About this project
This project was the winning entry in the 2017 Wolfson Economics Prize. The prize aims to stimulate new and innovative thinking to generate original solutions to big national challenges and awards £250,000 to the winner.
The question posed for the 2017 Wolfson Prize was “How can we pay for better, safer, more reliable roads in a way that is fair to road users and good for the economy and the environment?”
Even as the number of vehicles on the road and overall mileage increase, tax revenue from motoring is falling rapidly in real terms. Electric cars contribute nothing in terms of Fuel Duty and little, if anything, in terms of Vehicle Excise Duty (VED). Meanwhile the fuel efficiency of new cars has nearly doubled over the past 25 years, meaning that someone with a newer car could be paying half of what someone with an older car would be.
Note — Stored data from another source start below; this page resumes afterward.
| compound | system | theory | remark | result |
|---|---|---|---|---|
| non-crystalline SiO₂ with 1 mol of OH per 6 mol of Si (simulation cell Si₃₆O₇₅H₆) | one CO2 molecule, diffusion bottleneck in a single cell, Si10O10 ring, centred 1.91 Å from the closest atom of the pristine glass, closest contact O···H at 2.18 Å | r2SCAN+rVV10 | not checked against measurements; the glass is a bond-switching model | ETS − E_gas for permeation (TS: highest point of the easiest path through the glass, gas: free-gas reference state) 0.88 eV; Ea for diffusion (highest transition state on the easiest route through the glass vs. the most stable site) 1.28 eV; change in the permeation barrier due to zero-point motion 0.05 eV |
| amorphous HfO₂ surface with an OH density of 6.7 nm⁻² | reaction [C4H4N]* + HfCl4 → Cl* + [C4H4N]HfCl3 at a full inhibitor layer of pyrrole (bound by pyrrole + OH* → C4H4N* + H2O; 3.3 per nm²), surface cell area 1.19 nm² | rev-vdW-DF2//r2SCAN+rVV10 | not checked against measurements; one patch of a glass that a learned potential made; other bonds change too | ΔE, separated reactants → separated products -0.03 eV |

Calculated properties

According to SOGGA, trigonal Ta₃V₇FeAl (space group P3m1) has an enthalpy of formation of -0.14 eV atom⁻¹.

According to r2SCAN+SOC, trigonal HfZr₃Sb₂P₂ (space group P3m1) (remark: doubtful: it includes the strain energy of another functional's geometry) has an enthalpy of formation of -1.25 eV atom⁻¹.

r2SCAN gives the (001) face of In4SeS5 (space group #74) a γ_surf of 0.2 J/m².

r2SCAN gives α-diplatinum silicide a shear modulus of elasticity of 75.2 GPa and a Young's modulus of elasticity of 203 GPa.

r2SCAN gives the (210) surface of Mn2VGa (space group Fm-3m) a γ_surf of 1.9 J/m².

HSEsol gives MgCdSeS (space group #156) a calculated electronic band gap of 2.4 eV.

HSE06 predicts that Ba3Al2P4 (space group #62) has a calculated electronic band gap of 2.0 eV.

r²SCAN+rVV10 predicts that YSb3Se6 (space group P21/m) has an E_f of -0.7 eV per atom.

r2SCAN predicts that Zr2ZnAs (space group P21/m) has a H2 mass uptake (step 1) of 0.31 %.

r2SCAN gives the (010) face of Ba3HfTa4O15 (space group #7) a γ_surf of 1.3 J/m².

[PET-OMAD-S (machine-learned potential)] K3NaMg4Sb4 [I4mm]: transverse speed of sound in a polycrystal = 2.052 km/s, elastic Debye temperature = 218.0 K
[PET-OMAD-S (machine-learned potential)] monoclinic BiSeTeTl [C2/m]: transverse speed of sound in a polycrystal = 1.437 km/s, elastic Debye temperature = 152.1 K
[PBEsol] trigonal GaHSnSr [P3m1], -0.8% equibiaxial strain in (0001): transverse speed of sound in a polycrystal = 2.518 km/s, elastic Debye temperature = 299.9 K
[PET-OMAD-S (machine-learned potential)] Na8S3O [Pm-3m]: transverse speed of sound in a polycrystal = 2.951 km/s, elastic Debye temperature = 356.2 K
[PET-OMAD-S (machine-learned potential)] cubic C4Hf3Zr [Pm-3m]: transverse speed of sound in a polycrystal = 3.674 km/s, elastic Debye temperature = 523.4 K
[PBEsol] InAl2As2Sb [I-4m2]: transverse speed of sound in a polycrystal = 2.609 km/s, elastic Debye temperature = 289.5 K
[PBEsol] trigonal As2B3Sb [P3m1]: transverse speed of sound in a polycrystal = 4.404 km/s, elastic Debye temperature = 584.8 K
[LDA] cubic HI3Li4 [Pm-3m]: transverse speed of sound in a polycrystal = 2.152 km/s, elastic Debye temperature = 252.5 K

{"formula": "MgO", "sg": "Fm-3m", "case": "vacancy of Mg next to interstitial H, charge 0, spin 1/2, about C4v symmetry, nucleus: Mg with 6 O at 2.04 to 2.15 Å, 2.14 Å from the atom with the most spin, mean of 4 alike", "xc": "r2SCAN on HSE06 geometries", "remark": "HSE06, which gave the structure, may spread the hole too far", "C_Q(²⁵Mg) [MHz]": 2.14, "net unpaired spin inside the atomic Voronoi polyhedron [electrons]": -0.005}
{"formula": "amorphous InGaZnO₄ quenched at 3 K/ps", "case": "O atom (bonded to 3 Ga; 3.20 Å from the defect) at an O vacancy (charge +2; the missing O was bonded to 2 In, 1 Ga and 1 Zn; nearest metals In at 2.4 Å, In at 2.5 Å, Zn at 2.5 Å, Ga at 2.9 Å and Ga at 3.4 Å)", "xc": "r2SCAN", "remark": "not checked against measurements; a learned potential made the glass; without the cell's charged background, about 0.2 eV higher per unit of positive charge; with the core hole its sign may differ", "O 1s binding energy shift in the initial-state approximation, relative to the O mean in the pristine film [eV]": 0.61, "initial-state ΔBE(O 1s) vs. the same atom without the defect [eV]": -0.21}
Calculated properties

Formula; Case; Functional; Remark; Result
corundum (Al2O3); Al-site Ga adjacent to O-site N, charge -1, atom: N with 3 Al at 1.82 to 1.90 Å and 1 Ga at 1.83 Å, part of the defect; HSE06 ΔSCF on r²SCAN geometries; such values missed their lab check; core-level N 1s binding-energy shift (relative to N on O's site at charge -1) 0.37 eV
Si(110), with one H on each top Si atom; etch step (*Si)(*SiH)2SiH + H2O(g) + H2O(g) → (*Si)(*SiH)2Si(OH) + H2(g) + H2O(g) (H2O replacing H, with a second H2O as the proton's relay), 1.25 nm² cell; HSE06-D3(BJ)//r²SCAN+rVV10 with a CCSD(T) cluster correction; r2SCAN+rVV10 missed its lab check on barriers; "activation barrier (from the adsorbed state) 1.77 eV; transition-state energy (relative to the separated reactants) 1.31 eV; reverse barrier (from the adsorbed products) 2.13 eV"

DFT results

LAK run on dolerophanite (Cu2O(SO4)) finished: length of lattice vector a = 9.424 Å, cell parameter along the b axis = 6.381 Å, lattice parameter c = 7.678 Å, ∠(a, c) = 122.36 degrees [lab value: a = 9.355, b = 6.312, c = 7.628 Å (monoclinic dolerophanite, C2/m setting, x-ray diffraction, on the paper's own axes)]
PBE+D3 run on hexagonal close-packed Zn finished: modulus of elasticity in shear (isotropic) = 45.6 GPa, polycrystalline elastic modulus E = 116 GPa, isotropic Poisson ratio ν = 0.270, single-crystal elastic constant C11 = 190 GPa, single-crystal elastic constant C12 = 52.6 GPa, single-crystal elastic constant C13 = 63.3 GPa [lab value: shear modulus = 36 GPa (hcp, polycrystal), Young's modulus = 104.5 GPa (298 K, commercially pure), Poisson's ratio = 0.25 (polycrystal, 295 K), C11 = 165 GPa (hcp (Mg type), single crystal), C12 = 34.2 GPa (hcp), C13 = 53 GPa (single crystal, 300 K)]
r2SCAN run on IrSb3 (Im-3) finished: energy required to separate the solid into free neutral atoms = 4.07 eV/atom
PBEsol run on monoclinic Bi2O3 finished: computed energy gap = 2.17 eV [lab value: band gap = 2.8 eV (α, monoclinic)]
DFT results

| crystal | symmetry | case | functional | result |
|---|---|---|---|---|
| Na2Mg2SbAs | Pmma | (110) surface, 6.7 Å film | HSE06 | calculated energy gap 1.2 eV |
| 1T-RhTe2(11-20) slab | - | 9.8 Å thick | PBEsol | average nearest-neighbor distance ⟨d_NN⟩ 2.561 Å; vertical distance between the film's topmost and bottommost nuclei 7.688 Å; minimum interatomic distance 2.520 Å |
| CoNiSi2 | - | (110) film, about 9 Å thick ({110} on the underlying tetragonal axes), with Au for the outermost Co | PBE | work function Φ 4.8 eV |
| Ti4TaNbRu6 | Amm2 | - | PET-OMAD-S (machine-learned potential) | average volume per atom 15 Å3/atom |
Simulation summary

When Ca7NbSi4O17F (Pc) is calculated with r²SCAN, the formation enthalpy is -3.34 eV/atom. When Hf12TiN7F (P1) (NM calculation) is calculated with r²SCAN, the formation enthalpy is -1.40 eV/atom. We ran r2SCAN+rVV10 on Ba4CeO6 (R-3c) and found that its formation enthalpy is -3.10 eV/atom. When zinc diphosphide (Imm2) is calculated with r²SCAN, the formation enthalpy is -0.22 eV/atom. In the lab, ZnP2 (tetragonal, P41212) shows a formation enthalpy of -101.7 kJ/mol (298 K). We ran r²SCAN on PrPd2PtB (P4mm) and found that its formation enthalpy is -0.77 eV/atom. When Ba3BiAs4 (Immm) is calculated with r2SCAN+rVV10, the formation enthalpy is -1.01 eV/atom. When Cu24Ti3IrMo4Se32 (Cm) is calculated with r²SCAN, the formation enthalpy is -0.46 eV/atom. When Ca3GeN3 (R-3) is calculated with r²SCAN, the formation enthalpy is -0.99 eV/atom. We ran r²SCAN on Pd4ZnSi (Pnma) and found that its formation enthalpy is -0.57 eV/atom. We ran r2SCAN+rVV10 on AgC3ON3 (Pbca) and found that its formation enthalpy is 0.39 eV/atom. We ran r²SCAN on NaSi (C2/c) and found that its formation enthalpy is -0.07 eV/atom. When Tb(SeO3)Cl (Pnma) is calculated with HSE06, the formation enthalpy is -2.12 eV/atom. When Mn5Co3 (Im-3m) is calculated with r²SCAN, the formation enthalpy is -0.15 eV/atom. We ran r2SCAN+rVV10 on wolframite-type scandium orthotantalate and found that its formation enthalpy is -3.53 eV/atom. We ran r²SCAN on ScZr2N3 (P-3m1) (NM calculation) and found that its formation enthalpy is -2.04 eV/atom. When Bi4O7 (P-1) is calculated with HSE06+D3, the formation enthalpy is -1.08 eV/atom. When Ta4MoC4 (P3m1) is calculated with r²SCAN, the formation enthalpy is -0.59 eV/atom. When Cu16CdFe7Sn8Se32 (I-42m) is calculated with r²SCAN, the formation enthalpy is -0.37 eV/atom. We ran HSE06 on bismuth oxysulphide (Pnnm) and found that its formation enthalpy is -0.89 eV/atom. We ran r2SCAN+rVV10 on K3GaTe3 (P2_1/c) and found that its formation enthalpy is -1.04 eV/atom. When Ag6TcF12 (R-3) is calculated with r²SCAN, the formation enthalpy is -1.59 eV/atom. When Cs3ScV2O8 (P-3m1) is calculated with r2SCAN+rVV10, the formation enthalpy is -2.82 eV/atom. When NbMoO4 (Cmmm) is calculated with r²SCAN, the formation enthalpy is -2.42 eV/atom. We ran r2SCAN+U on Ni3Mo2O8(TeO3) (C2/m) and found that its formation enthalpy is -1.60 eV/atom. When Ti3C2 (P-3m1) (NM calculation) is calculated with r²SCAN, the formation enthalpy is -0.85 eV/atom. We ran r²SCAN on Ba5(BO3)3(CN) (C222_1) and found that its formation enthalpy is -2.71 eV/atom. We ran HSE06+D3 on monoclinic Cu2GeS3 (Cc) and found that its formation enthalpy is -0.42 eV/atom. When it is measured, the formation enthalpy is -213.7 kJ/mol (298 K, EMF). We ran r2SCAN+U on Tl2Ni3F8 (C2/m) and found that its formation enthalpy is -2.17 eV/atom. We ran r²SCAN on Mo8Ga41O (P1) (NM calculation) and found that its formation enthalpy is -0.16 eV/atom. We ran r2SCAN+U on PbCu32Hg15O64 (I-4) and found that its formation enthalpy is -0.56 eV/atom. We ran r2SCAN+rVV10 on Pd32C (Pm-3m) (NM calculation) and found that its formation enthalpy is 0.02 eV/atom. We ran r²SCAN on Pr17Dy6InO36 (P1) and found that its formation enthalpy is -3.58 eV/atom.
formula & symmetry & case & method & remark & defect formation enthalpy ΔH$_{f}$ [eV] \\
\hline
Sc$_{6}$Sb$_{2}$P & P-62m & Sc$_\text{i}^{×}$, 27-atom cell, chemical potentials of the pure elements & vdW-DF3-opt1 & doubtful: it includes the strain energy of another functional's geometry & 2.71 \\
ordered Sn$_{0.5}$Ge$_{0.0625}$Si$_{0.4375}$ & P-4 & V$_\text{Sn}^{×}$ (site 4 of 4), 32-atom cell, chemical potentials of the pure elements & SCAN & doubtful: it includes the strain energy of another functional's geometry & 1.85 \\
ordered In$_{0.875}$Al$_{0.125}$As & Pmm2 & V$_\text{In}^{×}$ (site 4 of 5), 32-atom cell, chemical potentials of the pure elements & SCAN+rVV10 & doubtful: it includes the strain energy of another functional's geometry & 3.75 \\
Li3TaO4 & P2/c & neutral Li vacancy (site 1 of 6), 48-atom cell, from the pure elements & LDA & doubtful: it includes the strain energy of another functional's geometry & 5.41 \\
ZrWMo$_{2}$S$_{8}$ & P-6m2 & V$_\text{S}^{×}$ (site 2 of 4), 36-atom cell, chemical potentials of the pure elements & PET-OMAD-S (machine-learned potential) & doubtful: it includes the strain energy of another functional's geometry & 3.62 \\
BaO$_{2}$ (barium peroxide) & Cmce & V$_\text{O}^{×}$ (site 2 of 2), 24-site supercell, μ_O at the O-rich limit & SevenNet-0 (machine-learned potential) & - & 0.97 \\
ZnO (zinc oxide) & Pm-3n & O$_\text{i}^{×}$, 24-site supercell, μ_Zn at the Zn-rich limit & LDA & doubtful: it includes the strain energy of another functional's geometry & 3.84 \\
CsRbCd$_{2}$P$_{2}$ & P-3m1 & Cs$_\text{Rb}^{×}$, 24-atom cell, chemical potentials of the pure elements & r²SCAN & - & 0.08 \\
CaAg$_{2}$Zn$_{9}$ & C2/m & V$_\text{Zn}^{×}$ (site 3 of 3), 36-atom cell, chemical potentials of the pure elements & HSE06 & doubtful: it includes the strain energy of another functional's geometry & 0.05 \\
La2MnZnN & P4/mmm & neutral N vacancy, 30-atom cell, from the pure elements & AM05 & doubtful: it includes the strain energy of another functional's geometry & 4.27 \\
ordered Mg$_{0.5}$Zn$_{0.5}$O & P-42$_{1}$m & Zn$_\text{Mg}^{×}$ (site 2 of 2), 32-atom cell, chemical potentials of the pure elements & r2SCAN+rVV10 & - & 2.38 \\
Ni$_{3}$Au$_{2}$CuSn$_{2}$ & Pm & V$_\text{Au}^{×}$ (next to 2 Au, 6 Ni and 4 Sn), 32-atom cell, chemical potentials of the pure elements & PBEsol & - & 0.33 \\
La$_{5}$In$_{2}$As & I4/mcm & As$_\text{In}^{×}$, 32-atom cell, chemical potentials of the pure elements & PBEsol & - & -1.53 \\
NbMo$_{3}$S$_{4}$Se$_{4}$ & P-6m2 & V$_\text{Se}^{×}$ (next to 3 Mo), 36-atom cell, chemical potentials of the pure elements & MS-PBEl & doubtful: it includes the strain energy of another functional's geometry & 2.70 \\
Ta$_{3}$MoS$_{6}$Se$_{2}$ & Imm2 & N$_\text{i}^{×}$, 24-atom cell, chemical potentials of the pure elements & LDA & doubtful: it includes the strain energy of another functional's geometry & 0.36 \\
ordered W$_{0.5}$Mo$_{0.5}$Ru$_{3}$ & P-3m1 & Mo$_\text{W}^{×}$, 48-atom cell, chemical potentials of the pure elements & BLYP & doubtful: it includes the strain energy of another functional's geometry & -0.03 \\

Increasing cleaner and increasingly automated vehicles will infiltrate the existing fleet, which will potentially make obsolete existing annual charges and petrol taxes.
Project aims & objectives
The aim of this project was to come up with a solution that met the challenge set by the Prize brief, specifically restoring trust between motorists and politicians by introducing a simple and fair distance-based charge in place of existing taxes, which also captures environmental and road impacts.
The 2017 Wolfson Economics Prize was launched in October 2016 and awarded in July 2017. The full report is available here.
Gergely Raccuja, a transport planner at Amey Consulting, came up with the prize-winning idea which he developed with input from the RAC Foundation.